Both Marie’s guardians and Euphémie’s parents were criticized in the national press for the husbands they selected for their charges. The fact that neither young woman had a real role in the decision was deplored more in Marie’s case, for although Lacoste appeared to be a worse choice than Lafarge, greater regard was expected for the wishes of a young woman of Marie’s status and “romantic” credentials. In any case, a young woman’s right to participate in the choice, and even to seek a love-match, was an emerging urban deal which provincial girls were not seen to share. For Euphémie, criticism centered less on the failure to consult the bride-to-be than on the choice of a husband who was three times her age.

Marie, with echoes of Madame Bovary’s early attempts to make her marriage livable,  preemptively put her foot down in the marriage, and made her own status in the family home quite clear while Euphémie seemed to be little better than a servant/concubine in her uncle’s/husband’s home. Another fascinating tidbit here is the author’s comment that “it has been observed that the French wife consistently exercised more unchallenged authority within her sphere of the home that her English counterpart.”

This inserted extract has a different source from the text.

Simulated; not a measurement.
{"formula": "Rh2AuGa2", "space_group": "P4/mbm", "property": "electric field gradients and quadrupole couplings", "method": {"name": "r²SCAN", "program": "dft", "known_error": "In our tests on 74 crystals, 83 quadrupole couplings of various elements lay typically 10% from the measured ones, and within 25% four times in five, though small ones can be far off."}, "notes": ["The gradients are for atoms at rest. Vzz is the tensor's principal value of largest size. A coupling is the size of eQVzz/h, for the isotope's tabulated quadrupole moment Q (Stone, IAEA, INDC(NDS)-0833, 2021). The gradients are calculated with harder PAW data than usual, which can change the gradients at elements other than Au by about a tenth.", "Spin–orbit coupling is left out, which can move the gradients at and beside Au. In our tests it moved some heavy elements' by next to nothing, and Bi's in Bi₂Se₃ by over half."], "caution": "Some of these results are doubtful; see the notes after them.", "structure": {"cell": {"a": 7.124, "c": 2.908}, "sites": [["Rh", "4g", 0.1513, 0.6513, 0], ["Au", "2b", 0, 0, 0.5], ["Ga", "4h", 0.3559, 0.8559, 0.5]], "relaxed_in": "r²SCAN", "starting_structure": "a calculated one from the Alexandria database"}, "values": {"sites": {"Rh": {"Vzz_1e21_V_per_m2": -5.47, "asymmetry": 0.26}, "Ga": {"Vzz_1e21_V_per_m2": -3.96, "asymmetry": 0.46, "isotope": "69Ga", "quadrupole_coupling_size_MHz": 16.4, "highest_NQR_line_MHz": 8.48}}}, "ground_state": {"method": "r²SCAN", "program": "dft", "energy_above_hull_meV_per_atom": 106, "magnetic_order": "none"}, "notes_on_the_results": {"notes": ["By Löwdin's projections, Au's d orbitals hold 9.67 electrons, and dxy + dx²−y² − (dxz + dyz)/2 − dz² is −0.08, with z along the axis of Vzz. These counts move charge from anions to cations, so they compare only between sites with like neighbours, and to about 0.03 electron. A positive imbalance makes Vzz more positive, but uneven p orbitals, which aren't counted, often outweigh it.", "At Rh and Ga, a coarser mesh of k-points may change the gradient by up to a quarter, or by 0.04 × 10²¹ V/m² where it is small."]}, "run_times": {"this_property": ["r²SCAN single point with electric field gradients (10 atoms, 2,560 k-points, 800 eV cutoff): 32 s on 16 vCPUs (AMD EPYC).", "r²SCAN single point with electric field gradients (10 atoms, 1,274 k-points, 800 eV cutoff): 3.9 min on 4 vCPUs (Intel Xeon).", "r²SCAN single point (10 atoms, 576 k-points): 63 s on 4 vCPUs (Intel Xeon).", "Together these used 28 vCPU-minutes."]}}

Both cases delved into sexual relations between husband and wife which included details of neglected  “personal hygiene” by the husbands, and Lacoste preferred to consult the veterinarian for his many ailments rather than the local doctor. The case of Marie Lafarge became one of the weapons in the arsenal for the argument for divorce and the inherent moral problem of a husband’s “legal right to rape,” especially interesting since Marie Lafarge clearly held the reins of the sexual relationship she may or may not have had with her husband. It’s fascinating to read the reaction of the day to Euphémie’s case, a case in which she was clearly victimized by the press and the local population of the small provincial town she lived in.